» **Instructions to follow**: Beginning with the first line of the data below, set down each line exactly through the line that contains "without phonons or".

» **Data extract**:
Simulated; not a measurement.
{"formula": "SrPb4S5", "space_group": "Immm", "property": "band gap", "method": {"name": "HSE06, without phonons or spin–orbit coupling, but for the values that name the coupling", "program": "dft", "known_error": "In our tests on 56 compounds of Tl, Pb or Bi, HSE06 without spin–orbit coupling missed the measured gap by 0.5 eV on average, and was usually too wide."}, "notes": ["HSE06's band edges were sought on its k-mesh, at points where the ground state's bands lie at or near their edges, and where its own levels pointed to a narrower gap. So a place that symmetry doesn't fix is usually taken from those bands, and is only rough.", "The change that spin–orbit coupling makes to the gap is from HSE06 made self-consistent with it.", "The gap with the coupling is the one to compare with measurement.", "In our tests on 16 gaps under 4 eV, HSE06 with the coupling was 0.2 eV narrower than measured on average, and it can be 1 eV narrower in an ionic crystal.", "Coordinates of k are in the reciprocal axes of the conventional cell."], "structure": {"cell": {"a": 4.215, "b": 5.954, "c": 21.088}, "sites": [["Sr", "2a", 0, 0, 0], ["Pb", "4i", 0, 0, 0.2004], ["Pb", "4i", 0, 0, 0.3996], ["S", "2d", 0.5, 0, 0.5], ["S", "4j", 0.5, 0, 0.1], ["S", "4j", 0.5, 0, 0.3002]], "relaxed_in": "r²SCAN+rVV10", "starting_structure": "a calculated one from the Alexandria database"}, "values": {"band_gap_eV": 1.45, "gap_type": "direct", "valence_top_at": "near k = (0, 0.46, 0)", "conduction_bottom_at": "near k = (0, 0.46, 0)", "least_direct_gap_eV": 1.45, "band_gap_with_spin_orbit_eV": 0.86, "least_direct_gap_with_spin_orbit_eV": 0.86}, "ground_state": {"method": "r²SCAN+rVV10", "program": "dft", "energy_above_hull_meV_per_atom": 5, "band_gap_eV": 1.21, "band_gap_with_spin_orbit_eV": 0.63, "magnetic_order": "none"}, "notes_on_the_results": {"notes": ["The conduction bands are as low at the zone-boundary point k = (0, 0.5, 0.5), to within 0.01 eV."]}, "run_times": {"this_property": ["HSE06 single point with band energies, 2 runs (10 atoms): 8 s (15 k-points, bands at 2 k-points) and 27 s (64 k-points, bands at 4 k-points) on 16 vCPUs (Intel Xeon).", "HSE06+SOC single point with band energies (10 atoms, 15 k-points, bands at 2 k-points): 81 s on 16 vCPUs (Intel Xeon).", "Together these used 31 vCPU-minutes."]}}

"K", "K", "Na", "Na", "Na", "K", "K", "Na", "Na", "Na", "O", "O", "O", "O", "O", "O", "O", "O", "O", "O", "O", "O", "O", "O", "O", "O", "O", "O", "O", "O", "O", "O", "O", "O", "O", "O", "O", "O", "O", "O", "O", "O", "O", "O", "O", "O", "O", "O", "O", "Ta", "Ta", "Ta", "Ta", "Ta", "Ta", "Ta", "Ta", "Ta", "Ta", "Ta", "Ta", "Ta", "K", "K", "K", "K", "K", "K", "K", "K", "K", "K", "K", "K", "K"], "cell": [[5.524, 0.0, 0.0], [0.0, 5.524, 0.0], [0.0, -0.00011, 48.082253]], "positions": [[1.226007, 1.535993, 0.000147], [1.226007, 1.535953, 7.9787], [1.226007, 1.535913, 15.957253], [4.015701, 1.253662, 7.978453], [4.015701, 1.253622, 15.957006], [1.508299, 4.270297, 0.0001], [1.508299, 4.270257, 7.978653], [1.508299, 4.270217, 15.957206], [4.297993, 3.987966, 7.978406], [4.297993, 3.987926, 15.956959], [5.523835, 5.52399, 1.994638], [5.523835, 5.52395, 9.973191], [5.523835, 5.52391, 17.951744], [2.762197, 2.76199, 1.994638], [2.762197, 2.76195, 9.973191], [2.762197, 2.76191, 17.951744], [1.508299, 1.253682, 3.989176], [1.508299, 1.253642, 11.967729], [1.508299, 1.253602, 19.946282], [4.297993, 1.535973, 3.989424], [4.297993, 1.535933, 11.967977], [4.297993, 1.535893, 19.94653], [1.226007, 3.987986, 3.989129], [1.226007, 3.987946, 11.967682], [1.226007, 3.987906, 19.946235], [4.015701, 4.270278, 3.989376], [4.015701, 4.270238, 11.967929], [4.015701, 4.270198, 19.946482], [0.000165, 5.52397, 5.983914], [0.000165, 5.52393, 13.962467], [2.761803, 2.76197, 5.983914], [2.761803, 2.76193, 13.962467], [2.761803, 2.76189, 21.94102], [0.0, 0.0, 0.0], [0.0, 5.52396, 7.978553], [0.0, 5.52392, 15.957106], [2.762, 2.76196, 7.978553], [2.762, 2.76192, 15.957106], [0.0, 5.52398, 3.989276], [0.0, 5.52394, 11.967829], [0.0, 5.5239, 19.946382], [2.762, 2.76198, 3.989276], [2.762, 2.76194, 11.967829], [2.762, 2.7619, 19.946382], [2.761964, 5.52399, 1.994638], [2.761964, 5.52395, 9.973191], [2.761964, 5.52391, 17.951744], [5.52395, 2.76199, 1.994638], [5.52395, 2.76195, 9.973191], [5.52395, 2.76191, 17.951744], [2.762036, 5.52397, 5.983914], [2.762036, 5.52393, 13.962467], [5e-05, 2.76197, 5.983914], [5e-05, 2.76193, 13.962467], [5e-05, 2.76189, 21.94102], [1.378832, 1.383052, 23.95099], [1.378832, 1.383052, 31.994446], [1.378832, 1.383052, 40.037902], [4.140832, 1.378728, 23.952781], [4.140832, 1.378728, 31.996237], [4.140832, 1.378728, 40.039693], [4.140832, 1.378838, 0.000896], [1.383168, 4.145052, 23.95099], [1.383168, 4.145052, 31.994446], [1.383168, 4.145052, 40.037902], [4.145168, 4.140728, 23.952781], [4.145168, 4.140728, 31.996237], [4.145168, 4.140728, 40.039693], [4.145168, 4.140838, 0.000896], [0.00083, 7.6e-05, 25.962749], [0.00083, 7.6e-05, 34.006205], [0.00083, 7.6e-05, 42.049661], [2.76117, 2.762076, 25.962749], [2.76117, 2.762076, 34.006205], [2.76117, 2.762076, 42.049661], [1.378832, 1.383052, 27.974509], [1.378832, 1.383052, 36.017965], [1.378832, 1.383052, 44.061421], [4.140832, 1.378728, 27.972717], [4.140832, 1.378728, 36.016173], [4.140832, 1.378728, 44.059629], [1.383168, 4.145052, 27.974509], [1.383168, 4.145052, 36.017965], [1.383168, 4.145052, 44.061421], [4.145168, 4.140728, 27.972717], [4.145168, 4.140728, 36.016173], [4.145168, 4.140728, 44.059629], [5.52317, 5.523704, 21.941021], [5.52317, 5.523704, 29.984477], [5.52317, 5.523704, 38.027933], [5.52317, 5.523704, 46.071389], [2.76283, 2.761704, 29.984477], [2.76283, 2.761704, 38.027933], [2.76283, 2.761704, 46.071389], [0.0, 5.52389, 23.951885], [0.0, 5.52389, 31.995341], [0.0, 5.52389, 40.038797], [2.762, 2.76189, 23.951885], [2.762, 2.76189, 31.995341], [2.762, 2.76189, 40.038797], [2.762, 2.762, -0.0], [0.0, 5.52389, 27.973613], [0.0, 5.52389, 36.017069], [0.0, 5.52389, 44.060525], [2.762, 2.76189, 27.973613], [2.762, 2.76189, 36.017069], [2.762, 2.76189, 44.060525], [2.761977, 5.523887, 25.962749], [2.761977, 5.523887, 34.006205], [2.761977, 5.523887, 42.049661], [2.3e-05, 2.761887, 25.962749], [2.3e-05, 2.761887, 34.006205], [2.3e-05, 2.761887, 42.049661], [2.762023, 5.523893, 21.941021], [2.762023, 5.523893, 29.984477], [2.762023, 5.523893, 38.027933], [2.762023, 5.523893, 46.071389], [5.523977, 2.761893, 29.984477], [5.523977, 2.761893, 38.027933], [5.523977, 2.761893, 46.071389]]}, "structure_after_relaxing_A": {"symbols": ["O", "O", "O", "O", "O", "O", "O", "O", "O", "O", "O", "O", "O", "O", "O", "O", "O", "O", "O", "O", "O", "O", "O", "O", "O", "O", "O", "O", "O", "O", "O", "O", "O", "Ta", "Ta", "Ta", "Ta", "Ta", "Ta", "Ta", "Ta", "Ta", "Ta", "Ta", "K", "K", "K", "Na", "Na", "Na", "K", "K", "Na", "Na", "Na", "O", "O", "O", "O", "O", "O", "O", "O", "O", "O", "O", "O", "O", "O", "O", "O", "O", "O", "O", "O", "O", "O", "O", "O", "O", "O", "O", "O", "O", "O", "O", "O", "O", "O", "O", "O", "O", "O", "O", "Ta", "Ta", "Ta", "Ta", "Ta", "Ta", "Ta", "Ta", "Ta", "Ta", "Ta", "Ta", "Ta", "K", "K", "K", "K", "K", "K", "K", "K", "K", "K", "K", "K", "K"], "cell": [[5.524, 0.0, 0.0], [0.0, 5.524, 0.0], [0.0, -0.00011, 48.082253]], "positions": [[1.326895, 1.435447, 0.024033], [1.226007, 1.535953, 7.9787], [1.225209, 1.536754, 15.958861], [4.015701, 1.253662, 7.978453], [4.014843, 1.252777, 15.958768], [1.422631, 4.185157, 0.000765], [1.508299, 4.270257, 7.978653], [1.509267, 4.271199, 15.958971], [4.297993, 3.987966, 7.978406], [4.298822, 3.987144, 15.958684], [5.523906, 5.524016, 1.996156], [5.523835, 5.52395, 9.973191], [5.523857, 5.523938, 17.955232], [2.762639, 2.762317, 1.996165], [2.762197, 2.76195, 9.973191], [2.762045, 2.761865, 17.955232], [1.511888, 1.249834, 3.988106], [1.508299, 1.253642, 11.967729], [1.511289, 1.250402, 19.952524], [4.302015, 1.539326, 3.988508], [4.297993, 1.535933, 11.967977], [4.30128, 1.539247, 19.951917], [1.222561, 3.983865, 3.988363], [1.226007, 3.987946, 11.967682], [1.222435, 3.984403, 19.951738], [4.012693, 4.273034, 3.988675], [4.015701, 4.270238, 11.967929], [4.012392, 4.273297, 19.952532], [0.000217, 5.523671, 5.983638], [0.000165, 5.52393, 13.962467], [2.761958, 2.761735, 5.983646], [2.761803, 2.76193, 13.962467], [2.76181, 2.761796, 21.946133], [0.00039, -0.00332, 0.00199], [0.0, 5.52396, 7.978553], [1.7e-05, 5.52394, 15.959296], [2.762, 2.76196, 7.978553], [2.761993, 2.761943, 15.959294], [-0.000115, 5.523384, 3.989279], [0.0, 5.52394, 11.967829], [-0.000122, 5.523794, 19.952053], [2.76191, 2.761387, 3.989296], [2.762, 2.76194, 11.967829], [2.761891, 2.761818, 19.95205], [2.762085, 5.522594, 1.980122], [2.761964, 5.52395, 9.973191], [2.76195, 5.523911, 17.955407], [5.523558, 2.758161, 2.0153], [5.52395, 2.76195, 9.973191], [5.523857, 2.761845, 17.953679], [2.76201, 5.523874, 5.984186], [2.762036, 5.52393, 13.962467], [0.000424, 2.762633, 5.98598], [5e-05, 2.76193, 13.962467], [-0.000134, 2.76169, 21.926938], [1.331263, 1.430471, 23.9219], [1.378832, 1.383052, 31.994446], [1.380942, 1.380709, 40.038536], [4.10532, 1.343248, 23.941994], [4.140832, 1.378728, 31.996237], [4.142965, 1.380622, 40.038995], [4.102476, 1.340949, 0.001158], [1.418656, 4.180585, 23.941927], [1.383168, 4.145052, 31.994446], [1.381051, 4.142711, 40.038324], [4.192496, 4.093244, 23.922047], [4.145168, 4.140728, 31.996237], [4.143038, 4.142617, 40.039044], [4.195223, 4.091138, 0.022843], [1.9e-05, -0.000219, 25.956482], [0.00083, 7.6e-05, 34.006205], [0.000138, -0.000579, 42.049682], [2.761731, 2.761763, 25.95648], [2.76117, 2.762076, 34.006205], [2.761855, 2.76164, 42.04968], [1.383884, 1.3779, 27.968572], [1.378832, 1.383052, 36.017965], [1.383898, 1.377599, 44.061469], [4.145641, 1.383524, 27.969189], [4.140832, 1.378728, 36.016173], [4.145709, 1.383185, 44.060051], [1.378256, 4.140139, 27.969662], [1.383168, 4.145052, 36.017965], [1.378344, 4.139824, 44.06037], [4.140026, 4.145756, 27.968109], [4.145168, 4.140728, 36.016173], [4.140074, 4.145428, 44.061781], [5.523832, 5.523734, 21.946131], [5.523403, 5.523898, 29.982008], [5.52317, 5.523704, 38.027933], [5.524079, 5.524088, 46.071679], [2.762602, 2.761894, 29.982008], [2.76283, 2.761704, 38.027933], [2.761855, 2.761626, 46.071668], [-0.000115, 5.523749, 23.94292], [0.0, 5.52389, 31.995341], [-4.9e-05, 5.52364, 40.039157], [2.76185, 2.761765, 23.942918], [2.762, 2.76189, 31.995341], [2.762041, 2.761655, 40.039179], [2.762118, 2.758771, 0.002036], [-8.3e-05, 5.523835, 27.969639], [0.0, 5.52389, 36.017069], [6.6e-05, 5.523277, 44.061019], [2.761984, 2.761833, 27.96964], [2.762, 2.76189, 36.017069], [2.762015, 2.761268, 44.06106], [2.76191, 5.523793, 25.956685], [2.761977, 5.523887, 34.006205], [2.761978, 5.523494, 42.049749], [-0.000121, 2.761756, 25.952959], [2.3e-05, 2.761887, 34.006205], [-2.4e-05, 2.761444, 42.049971], [2.761903, 5.523835, 21.962761], [2.761973, 5.523912, 29.982285], [2.762023, 5.523893, 38.027933], [2.762197, 5.522872, 46.071324], [5.524067, 2.761913, 29.982051], [5.523977, 2.761893, 38.027933], [5.523913, 2.760986, 46.075321]]}}, "run_times": ["r²SCAN relaxation of a strained layer in the DFT code, 4 runs (20 atoms): 23 to 56 s each on 16 vCPUs (AMD EPYC, Intel Xeon).", "r²SCAN bands and permittivity of a strained layer in the DFT code, 2 runs (20 atoms): 89 to 101 s each on 16 vCPUs (AMD EPYC, Intel Xeon).", "r²SCAN, HSE06, dielectric-dependent hybrid and spin–orbit levels of a strained layer in the DFT code, 2 runs (20 atoms): 134 to 190 s each on 16 vCPUs (Intel Xeon).", "r²SCAN relaxation of the superlattice (120 atoms): 313 s on 16 vCPUs (Intel Xeon)."]}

» **Output for this task**:
Simulated; not a measurement.
{"formula": "SrPb4S5", "space_group": "Immm", "property": "band gap", "method": {"name": "HSE06, without phonons or spin–orbit coupling, but for the values that name the coupling", "program": "dft", "known_error": "In our tests on 56 compounds of Tl, Pb or Bi, HSE06 without spin–orbit coupling missed the measured gap by 0.5 eV on average, and was usually too wide."}, "notes": ["HSE06's band edges were sought on its k-mesh, at points where the ground state's bands lie at or near their edges, and where its own levels pointed to a narrower gap. So a place that symmetry doesn't fix is usually taken from those bands, and is only rough.", "The change that spin–orbit coupling makes to the gap is from HSE06 made self-consistent with it.", "The gap with the coupling is the one to compare with measurement.", "In our tests on 16 gaps under 4 eV, HSE06 with the coupling was 0.2 eV narrower than measured on average, and it can be 1 eV narrower in an ionic crystal.", "Coordinates of k are in the reciprocal axes of the conventional cell."], "structure": {"cell": {"a": 4.215, "b": 5.954, "c": 21.088}, "sites": [["Sr", "2a", 0, 0, 0], ["Pb", "4i", 0, 0, 0.2004], ["Pb", "4i", 0, 0, 0.3996], ["S", "2d", 0.5, 0, 0.5], ["S", "4j", 0.5, 0, 0.1], ["S", "4j", 0.5, 0, 0.3002]], "relaxed_in": "r²SCAN+rVV10", "starting_structure": "a calculated one from the Alexandria database"}, "values": {"band_gap_eV": 1.45, "gap_type": "direct", "valence_top_at": "near k = (0, 0.46, 0)", "conduction_bottom_at": "near k = (0, 0.46, 0)", "least_direct_gap_eV": 1.45, "band_gap_with_spin_orbit_eV": 0.86, "least_direct_gap_with_spin_orbit_eV": 0.86}, "ground_state": {"method": "r²SCAN+rVV10", "program": "dft", "energy_above_hull_meV_per_atom": 5, "band_gap_eV": 1.21, "band_gap_with_spin_orbit_eV": 0.63, "magnetic_order": "none"}, "notes_on_the_results": {"notes": ["The conduction bands are as low at the zone-boundary point k = (0, 0.5, 0.5), to within 0.01 eV."]}, "run_times": {"this_property": ["HSE06 single point with band energies, 2 runs (10 atoms): 8 s (15 k-points, bands at 2 k-points) and 27 s (64 k-points, bands at 4 k-points) on 16 vCPUs (Intel Xeon).", "HSE06+SOC single point with band energies (10 atoms, 15 k-points, bands at 2 k-points): 81 s on 16 vCPUs (Intel Xeon).", "Together these used 31 vCPU-minutes."]}}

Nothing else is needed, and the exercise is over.